The container 100 has a one-piece construction and can be prepared from a monolayer plastic material, such as a polyamide, for example, nylon; a polyolefin such as polyethylene, for example, low density polyethylene (LDPE) or high density polyethylene (HDPE), or polypropylene; a polyester, for example polyethylene terephthalate (PET), polyethylene naphthalate (PEN); or others, which can also include additives to vary the physical or chemical properties of the material. For example, some plastic resins can be modified to improve the oxygen permeability. Alternatively, the container can be prepared from a multilayer plastic material. The layers can be any plastic material, including virgin, recycled and reground material, and can include plastics or other materials with additives to improve physical properties of the container. In addition to the above-mentioned materials, other materials often used in multilayer plastic containers include, for example, ethylvinyl alcohol (EVOH) and tie layers or binders to hold together materials that are subject to delamination when used in adjacent layers. A coating may be applied over the monolayer or multilayer material, for example to introduce oxygen barrier properties. In an exemplary embodiment, the present container is prepared from PET.

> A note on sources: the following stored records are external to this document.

Compound  Symmetry  Theory  ħω_p (intraband, unscreened) [eV]
KIn$_2$Al$_2$  P4/nmm, no. 129  ML-r²SCAN  4.44
TiNb$_2$Se$_6$  C2/m, no. 12  ML-r²SCAN+rVV10  3.23
Mg$_3$U$_2$Ga$_2$As$_3$Ru$_8$  R$\bar{3}$m, no. 166  ML-r²SCAN  2.46
La$_9$Mn$_6$Si$_{14}$Sn$_7$  P3, no. 143  ML-r²SCAN  1.58
Sc$_2$BiAs  P6$_3$/mmc, no. 194  ML-r²SCAN+rVV10  2.68
Mg$_2$Ni$_3$P  P6$_3$/mmc, no. 194  ML-r²SCAN  3.66
Li$_{21}$Nb$_2$Zn$_6$W$_{14}$  C2, no. 5  ML-r²SCAN  2.30
Y$_4$GeMgTe$_2$  P4/mmm, no. 123  ML-r²SCAN+rVV10  2.61
Pd$_2$Au$_8$Zn  C2/m, no. 12  ML-r²SCAN  6.89
Sr$_2$YGa  P4mm, no. 99  ML-r²SCAN  2.31
CaPd$_6$Te$_4$  P$\bar{6}$m2, no. 187  ML-r²SCAN  3.21
Ba2AgO4Sn3  P-4m2  ML-r²SCAN  2.89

The container can be manufactured by blow molding, such as extrusion blow molding, stretch blow molding, and injection blow molding. In extrusion blow molding, A molten tube of thermoplastic material, or plastic parison, is extruded between a pair of open blow mold halves. The blow mold halves close about the parison and cooperate to provide a cavity into which the parison is blown to form the container. As formed, the container can include extra material, or flash, at the region where the molds come together, or extra material, or a moil, intentionally present above the container finish. After the mold halves open, the container drops out and is then went to a trimmer or cutter where any flash of moil is removed. The finished container may have a visible ridge formed where the two mold halves used to form the container came together. This ridge is often referred to as the parting line.

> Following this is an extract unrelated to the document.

| crystal | space group | functional | D_calc [g cm⁻³] |
|---|---|---|---|
| Sc₃Ga₅Cu₅Ni₆ | Pmma | ML-r2SCAN | 7.53 |
| MgSnSO6 | P1 | ML-r2SCAN | 4.48 |
| MgBe25Te26 | P3 | ML-r2SCAN | 4.95 |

In stretch blow molding, a preformed parison, or preform, is prepared from a thermoplastic material, typically by an injection molding process. The preform typically can include threaded end, which becomes the threads of the container. Alternatively, the threaded finish can be formed during blow molding. The perform is positioned between two open blow mold halves. The blow mold halves close about the perform and cooperate to provide a cavity into which the preform is blown to form the container. After molding, the mold halves open to release the container. The container can then be sent to a trimmer where the moil, or extra plastic material above the blown finish, is removed.

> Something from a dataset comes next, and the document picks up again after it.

Values estimated by a neural network for real and hypothetical materials (not simulated directly):

[ML-r2SCAN] Ni₂CoY₃ (Pnma, no. 62): lowest-energy plasmon = 12 eV
[ML-r2SCAN+rVV10] Ti₂BiAs (R3m, no. 160): lowest-energy plasmon = 18 eV
[ML-r2SCAN] Ga₅PdIr₄ (P4/mmm, no. 123): lowest-energy plasmon = 20 eV
[ML-r2SCAN+rVV10] BiSr₃Te₄ (I4/mmm, no. 139): lowest-energy plasmon = 2 eV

In injection blow molding, a thermoplastic material is extruded through a rod into an inject mold to form a parison. The parison is positioned between two open blow mold halves. The blow mold halves close about the parison and cooperate to provide a cavity into which the parison is blown to form the container. After molding, the mold halves open to release the container.

The embodiments illustrated and discussed in this specification are intended only to teach those skilled in the art the best way known to the inventors to make and use the invention. Nothing in this specification should be considered as limiting the scope of the present invention. All examples presented are representative and non-limiting. The above-described embodiments of the invention may be modified or varied, without departing from the invention, as appreciated by those skilled in the art in light of the above teachings. It is therefore to be understood that, within the scope of the claims and their equivalents, the invention may be practiced otherwise than as specifically described.